By Consultants Review Team Tuesday, 23 January 2024

Zed Entertainment Enterprises Limited (ZEEL) is in a difficult situation where it needs to find another savior after Sony's India division called off the merger. At the same time, the digital onslaught is negatively impacting the linear TV business, and a much larger merger between Reliance Industries Limited (RIL) and Disney Star is in the works, which is expected to take the lion's share of the advertising revenues. According to Managing Partner Vivek Menon of NV Capital, "ZEEL's linear TV is already facing its share of trouble and the digital business requires a substantial amount of investment to keep up with the pace of growth." He also notes that they must strike the correct balance between growth and profitability.  

Brokerage company Elara Capital noted in a statement that throughout the previous two years, ZEEL's growth and profitability performance were subdued. The expected revenue increase for the fiscal years FY20 to FY24 was 2.2%, while the EBITDA margin dropped to 10.2% (9MFY24E) as a result of decreased growth in the linear TV segment and losses in the OTT segment. 

Additionally, Disney Star signed a unique sublicensing agreement with ZEEL in August 2022 to sublicense its TV rights for the 2024–27 ICC cricket tournaments. Because of high content expenses, a decline in sports ad revenue, and the availability of free cricket material on other OTT platforms, Elara projects an annual loss of Rs 1,520 crore for ZEEL in FY 2024–2025 and beyond. The estimated overall cost of the Disney Star bundled deal for TV+ digital in 2024–2027 was Rs 25,000 crore.

"This calendar year is when the tournaments will start. ZEEL will suffer because there is a significant amount of loss that needs to be written off if they uphold the contract. There are legal ramifications for Zed if they violate the terms of the Disney deal, said media expert and senior vice president Karan Taurani of Elara Capital.      

One of ZEEL's unmet needs that Sony would have taken care of if the merger had gone through was sports.

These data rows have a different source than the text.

According to r2SCAN, Pt3CuZn4 (I4/mmm, No. 139) has a net magnetic moment μ of 0.00 μ_B/atom.

According to r2SCAN, Y3Mg2Cu3 (Cmcm, No. 63) (remark: the magnetic order is undecided) has a net magnetic moment μ of 0.06 μ_B/atom.

At the r2SCAN level, Fe6Ge2B (P-62m, No. 189) shows a net magnetic moment μ of 1.53 μ_B/atom.

At the r2SCAN level, Ni5GaAl2 (I4/mmm, No. 139) shows a net magnetic moment μ of 0.00 μ_B/atom.

According to r2SCAN, MnAl2 (P4/mmm) has a net magnetic moment μ of 0.00 μ_B/atom.

At the r2SCAN+rVV10 level, antiperovskite Y3InC shows a net magnetic moment μ of 0.00 μ_B/atom.

At the r2SCAN level, Mo9Se11 (P6_3/m, No. 176) shows a net magnetic moment μ of 0.00 μ_B/atom.

At the r2SCAN+rVV10 level, Y2Hf2O5Se2 (I4/mmm, No. 139) shows a net magnetic moment μ of 0.00 μ_B/atom.

At the r2SCAN+rVV10 level, PbZrO4 (P2/c, No. 13) shows a net magnetic moment μ of 0.00 μ_B/atom.

According to r2SCAN, YNiRuSi2 (I-4m2, No. 119) has a net magnetic moment μ of 0.00 μ_B/atom.

At the r2SCAN level, SrAu6 (I4/mmm, No. 139) shows a net magnetic moment μ of 0.00 μ_B/atom.

According to HSE06+D3, Bi(TeO3)I (P2_1/c, No. 14) has a net magnetic moment μ of 0.00 μ_B/atom.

According to Taurani, Zee's sports strategy is hazy at the moment, particularly for its digital platform, since the company only has roughly Rs 600 crore in cash reserves.     

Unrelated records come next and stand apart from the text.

Simulation summary

trigonal HfZr2S2Se4 (space group P3m1, No. 156)
functional: HSE06+BSE
median energy of the optical transitions: 3.059 eV

monoclinic Zn4Hg3Te7 (space group Cm, No. 8)
functional: HSE06
calculated band gap: 1.08 eV

monoclinic AgRu5Nb4 (space group C2/m, No. 12)
functional: r²SCAN
density: 10.38 g/cm³
mean distance to the nearest neighbour: 2.630 Å
lattice constant a: 14.55 Å
lattice constant b: 4.240 Å
lattice constant c: 5.426 Å
β of the conventional cell: 109.7 °

monoclinic Hg6Cd4TeS3Se6 (space group Pm, No. 6)
functional: PBEsol
mean distance from the Hg site to its 4 nearest neighbours: 2.648 Å

cubic RhThAs (space group F-43m, No. 216), lattice parameters set to ThRhSb values
functional: revM06
calculated band gap: 2.10 eV

TiCrNb2C4 (space group C2/m)
functional: PBEsol
calculated band gap: 0.00 eV

orthorhombic WRh2MnO8 (space group Cmmm, No. 65), ε_biax = -2.4% in the (100) plane
functional: PBEsol
net moment: 0.22 μB/atom

tetragonal InPtSi (space group P4/nmm, No. 129), uniaxially strained by +1.5% along [110], zero transverse strain
functional: vdW-DF2
density of states within about 0.2 eV of the Fermi level: 0.333 states/eV per atom

tetragonal ZrSc2Cd (space group P4/mmm, No. 123), ε_biax = +2.25% in the (001) plane
functional: HSE06
density of states within about 0.2 eV of the Fermi level: 0.563 states/eV per atom
mean Fermi velocity: 3.347 10⁵ m/s

triclinic C16H10O4S10 (space group P-1, No. 2), at 2 gigapascals
functional: HSE06+D3(BJ)
volume: 11.7 Å³/atom
lab value: C16H10O4S10 (P-1) at ambient pressure: volume = 13.41 Å³/atom (110 K, diffraction)

tetragonal PbAg2SiO4 (space group I-4, No. 82)
functional: PET-MAD-S 1.6 (machine-learned potential)
volume: 14.4 Å³/atom

orthorhombic BiAgPd3Ni3 (space group Amm2, No. 38), NM calculation
functional: HSE06
calculated band gap: 0.00 eV

orthorhombic Sn3CuAgAu7 (space group Imm2, No. 44), uniaxially strained by +2.4% along [010], zero transverse strain
functional: HISS
density of states within about 0.4 eV of the Fermi level: 0.261 states/eV per atom

triclinic C16H8N2 (space group P-1, No. 2), at 3 gigapascals
functional: HSE06+D3(BJ)
calculated smallest direct gap: 1.891 eV

orthorhombic Mn2SeTe (space group Pmmn, No. 59), ε_biax = +3% in the (001) plane
functional: r²SCAN
remark: not the ground state
longest distance from Mn to its first shell of neighbours: 2.970 Å
strain normal to the (001) plane: -1.982 %

hexagonal Al2Au3La (space group P6/mmm, No. 191)
functional: r2SCAN+rVV10
remark: doubtful: it includes the strain energy of another functional's geometry
energy of formation: -0.65 eV/atom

"They urgently need to come up with a backup plan in the shape of a white knight to help them along the way since they will be facing numerous obstacles on several fronts," Menon says. As its biggest shareholder, the American company Invesco wanted the Goenka family out, and Sony ended up becoming their savior. However, since Sony has also decided to dissolve their relationship, ZEEL has returned to its previous state, albeit with additional legal disputes and the Reliance-Disney merger to deal with.